Activity
Using the forum thread below on keeping the first column for each prefix, explain in one or two sentences why ABC_81 is kept while ABC_y and ABC_aa are dropped.

A df has column ABC_81, ABC_y, ABC_aa, ZXC_aa, ZXC_5, ZXC_hi
:
data = {
'ABC_81': [1, 2, 3],
'ABC_y': [4, 5, 6],
'ABC_aa': [7, 8, 9],
'ZXC_aa': [10, 11, 12],
'ZXC_5': [13, 14, 15],
'ZXC_hi': [16, 17, 18],
'PPP_tr' : [88,55,99],
'QWE_gf' : [78,98,14]
}
Going from left to right in the df, I want to keep first instance of column name starting with ABC and ZXC, drop other columns starting with ABC and ZXC.
Keep ABC_81,
Drop ABC_y, ABC_aa
Similarly
Keep ZXC_aa,
Drop ZXC_5, ZXC_hi
and so on
Result should be:
data = {
'ABC_81': [1, 2, 3],
'ZXC_aa': [10, 11, 12],
'PPP_tr' : [88,55,99],
'QWE_gf' : [78,98,14]
}
Additionally, can this be done without knowing the column names?
Assuming the fixed part come before the underscore, you can use a regex to extract
the prefix, then identify the first value with duplicated
and finally use boolean indexing to select the first column for each prefix:
m = ~df.columns.str.extract(r'^([^_]+)', expand=False).duplicated()

Data extract
Computed values

SiO2 (amorphous, dried, strained exposed Si, 1.4 free OH/nm²), reaction [C6H6N]* + Ru(tmm)(CO)3 → [C6H6N]Ru(tmm)(CO)2* + CO (Ru(tmm)(CO)3 = tricarbonyl(trimethylenemethane)ruthenium) at a full inhibitor layer of aniline (bound by aniline → C6H6N* + H*; 1.4 per nm²), simulation cell cross-section 1.45 nm² by ωB97M-V//r²SCAN+rVV10 (remark: not checked against measurements; an unconfirmed saddle; one patch of a glass that a learned potential made; the slab has a lower form) → apparent barrier (transition state vs. separated reactants) 1.00 eV, ETS − EIS, with the adsorbed state as initial state (IS) 1.71 eV
the gas-phase reaction Ru(hfac)3 + H2O → Ru(OH)(hfac)2 + Hhfac, hfac: hexafluoroacetylacetonato by r²SCAN-D4//PBE0-D3(BJ) (remark: not checked against measurements) → reaction enthalpy at 298 K 155.2 kJ mol⁻¹
B-doped Nb(110) (one substitutional dopant, site 2.2 Å below the surface) by rev-vdW-DF2 (remark: this method missed its lab check on pure metals) → energy change on replacing one niobium atom with boron drawn from gaseous BH3 less 3/2 H2, the removed atom going to solid niobium -0.04 eV, seg. energy (ref. like site at depth 4.6 Å, negative favors this site) -0.19 eV
gaseous ZrFCl, name: chlorofluorozirconium by r²SCAN-D4//ωB97X-D3(BJ) (remark: not a one-electron transition, so may not be a spectrum's first strong band) → vertical ionization potential 7.46 eV
180° DW on (11-20) in wurtzite-type Al0.875B0.125N, armchair domain wall, single random-alloy snapshot (240 sites) by r²SCAN on r²SCAN+rVV10 geometries (remark: not checked against measurements) → domain-wall energy 302 mJ/m², mean Eb for domain wall motion by one step, wall kept flat 274 mJ/m²
gaseous TaF5(C2H4)⁻, doublet, anion of: (ethylene)pentafluorotantalum by ωB97X-D3(BJ) → shortest Ta–F bond length (central atom to ligand) 1.921 Å, largest Ta–F separation between centre and ligand 1.958 Å, distance from the tantalum centre to a ligand carbon atom 2.396 Å, smallest C2H4-Ta-F angle 83 degrees, largest C2H4-Ta-F angle 180 degrees, min ∠F-Ta-F 83 degrees
AlHBr2* on Al-terminated Al3Ta(110) by r²SCAN+rVV10//rev-vdW-DF2 (remark: the same calculation in rev-vdW-DF2 missed its lab check) → adsorption energy, with more negative values meaning stronger binding -2.55 eV, formation energy relative to Al(s), HBr(g) and H2(g) -4.22 eV
reaction Rh(MeCp)(chd)* → Rh(cyclo[CH2CHCHCHCHCH])(MeCp)* + H* on Rh(211), chd: 1,3-cyclohexadiene by harmonic transition-state theory on rev-vdW-DF2 (remark: this method missed its lab check on barriers; a bond is so stretched that an adsorbate may be little more than its pieces; DFT didn't follow the whole path) → lg(k_rev/s⁻¹) at 300 °C, site-normalised, unit coverages -6.7
surface reaction CCCHCHCC_ads → CHCHCC_ads + C2_ads over Mo(111) by harmonic transition-state theory on RPBE//rev-vdW-DF2 → lg(k_fwd/s⁻¹) at 200 °C -0.6, lg(k_fwd/s⁻¹) at 300 °C 1.8, lg(k_fwd/s⁻¹) at 400 °C 3.5, lg(k_rev/s⁻¹) at 300 °C, site-normalised, unit coverages 0.6
non-crystalline In-Zn oxide of metal composition In:Zn = 1:3, O atom (bonded to 2 In and 2 Zn; 3.08 Å from the defect) at interstitial H (charge +1; as a hydroxyl; nearest metals Zn at 2.4 Å, Zn at 2.5 Å, Zn at 2.6 Å, In at 2.7 Å and Zn at 2.8 Å) by r2SCAN (remark: not checked against measurements; a learned potential made the glass; includes a lasting rearrangement of the glass; without the cell's charged background, about 0.2 eV higher per unit of positive charge; with the core hole its sign may differ) → O 1s binding energy shift in the initial-state approximation, relative to the O mean in the pristine film 0.22 eV, initial-state ΔBE(O 1s) vs. the same atom without the defect 0.01 eV
polar orthorhombic (Pca21) Hf0.5Zr0.5O2 with Ti on 6.25% of the cation sites, film orientation (111), +1% biaxial strain, Hf15Zr15Ti2O64 simulation cell, one quasi-random structure by r2SCAN (remark: not checked against measurements) → εr^S (static, mean) 27.1, low-frequency dielectric constant along the growth direction at constant strain 26.4, orientationally averaged ε∞ 4.96, εa at fixed strain (static, long axis) 22.4, clamped static relative permittivity along b 29.5, ε33^S (static, polar axis c) 29.5
a-InGaZnO4 model prepared by cooling at 3 K/ps, Zn atom (bonded to 4 O; 3.35 Å from the defect) at an O vacancy (charge 0; the missing O was bonded to 2 In and 1 Zn; nearest metals In at 1.8 Å, In at 1.9 Å, Zn at 2.0 Å, Ga at 3.0 Å and Zn at 3.4 Å) by r2SCAN (remark: such values missed their lab check; a learned potential made the glass) → C_Q(⁶⁷Zn) 27.8 MHz, EFG tensor asymmetry 0.85
TiN(111) surface with a full O monolayer at bulk-continuation N sites, one in three O present as O-H, 3-hexyne adsorbed, simulation cell cross-section 0.93 nm² by transition-state theory on optB88-vdW//r²SCAN+rVV10 (remark: not checked against measurements) → molecular desorption activation energy from the local Arrhenius slope at 250 °C 0.87 eV, log10 of the rate constant for non-dissociative desorption in s⁻¹ at 150 °C 6.9, log10 of the rate constant for non-dissociative desorption in s⁻¹ at 250 °C 8.9, log10 of the rate constant for non-dissociative desorption in s⁻¹ at 350 °C 10.2, log10 of the rate constant for non-dissociative desorption in s⁻¹ at 450 °C 11.1
extra Zn atom in methyl-doped organosilicate glass (SiCOH) at one CH3 to three Si, averaged over the lowest-energy site in each cell by r2SCAN (remark: not checked against measurements; the glass is a bond-switching model) → ε(+/2+) − Ev 2.11 eV, ε(0/+) − Ev 2.16 eV
HBr on Si(111) whose top Si atoms each carry one CH3, molecularly adsorbed at 0.87 per nm² by r²SCAN+rVV10 → surface preparation energy (distortion to the adsorption geometry) 0.00 eV, E_def(adsorbate) 0.00 eV, interaction energy of the strained adsorbate and surface in the distortion/interaction analysis -0.15 eV, non-local van der Waals contribution to the adsorption energy -0.08 eV, ΔE_ZPE on adsorption 0.02 eV, highest-frequency harmonic mode of the adsorbate 2559 cm^-1
w-Al0.67Sc0.33N:(Ca,O) with Ca substituting 4.17% of cations and O substituting 4.17% of anions, fully relaxed, one Al30Sc16Ca2N46O2 SQS, lowest unconstrained polarization switching pathway found for 48 f.u. by r²SCAN+rVV10 (remark: not checked against measurements) → energy barrier to polarisation reversal, ΔEb 63.6 meV per formula unit
elementary step NH3* → NH2* + H* on F-covered Ir(111) with 7.8 preadsorbed F atoms per nm², cell cross-section 1.03 nm^2 by r²SCAN+rVV10//rev-vdW-DF2 (remark: the same calculation in rev-vdW-DF2 missed its lab check on clean surfaces' barriers) → activation energy from the adsorbed reactant 2.28 eV, ETS − E(separately adsorbed products) 1.04 eV, transition-state energy relative to that on the clean surface, both referenced to the gas phase -0.66 eV
AlN(10-10) slab with a single H adsorbed on every top-layer N and a single NH2 on every top-layer Al, band of the scissor of NH2 bonded to Al and Hf (one mode per cell) at the reacting site after the step N-H* + Hf(NEtMe)4 → N-Hf(NEtMe)3* + HNEtMe, supercell cross-section 0.9 nm² by PBEsol (remark: the product may have lower forms) → harmonic frequency 1512 cm^-1
amorphous Al2O3 with 7.2 OH per nm², reaction [C6H5S]* + MoO2Cl2 → Cl* + [C6H5S]MoO2Cl at a full inhibitor layer of benzenethiol (bound by PhSH + OH* → C6H5S* + H2O; 2.7 per nm²), 1.11 nm² cell, gas at 10 Pa by transition-state theory on r²SCAN+rVV10 (remark: not checked against measurements; from a constrained structure, not a true saddle; one patch of a glass that a learned potential made; the slab has a lower form; with estimated vibrations) → base-10 logarithm of the per-site net rate in s⁻¹ at 250 °C, assuming no competing reactions 4.2, base-10 logarithm of the per-site net rate in s⁻¹ at 400 °C, assuming no competing reactions 4.1, base-10 logarithm of the per-site net rate in s⁻¹ at 550 °C, assuming no competing reactions 4.0
cubic trimolybdenum silicide(2 1 0) slab (Pm-3n, #223), outer planes as cut: Mo4Si/Mo/Si/Mo at depths of 0.0/0.5/1.1/1.6 Å by RPBE//rev-vdW-DF2 (remark: not checked against measurements) → specific surface energy (at mid-range chemical potentials) 2.71 J/m^2
3C-silicon carbide, yttrium at the carbon position by r2SCAN → shortest Y–Si separation, defect charge +4 2.50 Å, Y off-site displacement, q = +4 0.97 Å, shortest Y–Si separation, defect charge +3 2.47 Å, Y off-site displacement, q = +3 0.99 Å, shortest Y–Si separation, defect charge +2 2.47 Å, Y off-site displacement, q = +2 0.95 Å
surface reaction CHCHCHO* + O* ⟶ CHCHCO* + OH* on the Cu(111) slab by rev-vdW-DF2 → transition-state C–H bond length for the bond being broken 1.38 Å, H-O separation at the saddle point for the nascent bond 1.31 Å, TS imaginary mode frequency with a frozen slab (absolute value) 1511 cm^-1, q_ads(TS), net Bader charge -1.53 e, zero-point energy correction to the forward activation energy -0.17 eV
polar orthorhombic (Pca21) ZrO2 with Gd on 6.25% of the cation sites and Nb on 6.25% of the cation sites, stress-free, one quasi-random Zr28Gd2Nb2O64 cell, uniform polarization reversal through the tetragonal structure by PBEsol (remark: not checked against measurements) → energy barrier to polarisation reversal, ΔEb 29.1 meV per formula unit, total energy change on polarization reversal with the dopant configuration frozen -3.6 meV per formula unit, spontaneous polarization Ps (half the switched charge along c) 53.7 μC/cm²
gaseous Si(CF3)F, name: fluoro(trifluoromethyl)silicon by ωB97X-D3(BJ) → distance between Si and C 1.986 Å, distance from the silicon centre to a ligand fluorine atom 1.606 Å, ∠C–Si–F 95 degrees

Ti6Al7 in P4/m, #83 | r2SCAN | bulk elastic modulus: 117 GPa
LiCu8Al27As18Se18 in P-4m2, #115 | r²SCANh | V/N: 22.2 Å3/atom
ZnTe in P6422, #181 | r²SCAN+rVV10 | formation energy from the elements: -0.39 eV atom⁻¹ [experiment: ZnTe (zincblende (B3), F-43m): formation enthalpy -120 kJ/mol, or -0.624 eV/atom (298 K)]
perovskite DyRhO3, (301)-oriented surface | r2SCAN (remark: may be polar) | surface formation energy: 1.98 J m-2
Zn2Ta2O7 in Fd-3m, #227 | r2SCAN | V/N: 11.9 Å3/atom
InGe2SbTe5 in P3m1, #156, (0001)-oriented surface | r²SCAN+rVV10 | surface formation energy: 0.15 J m-2
Ac3InS6 in Cmc21, #36 | r²SCAN+rVV10 | formation energy from the elements: -2.12 eV atom⁻¹
Mg2HgCdSe4 in I-42m, (102) surface | r2SCAN | surface formation energy: 0.40 J m-2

Completed task
Going from left to right in the df, ABC_81 is the first column whose name starts with ABC, and only that first instance is to be kept. ABC_y and ABC_aa also start with ABC but come after it, so they are dropped.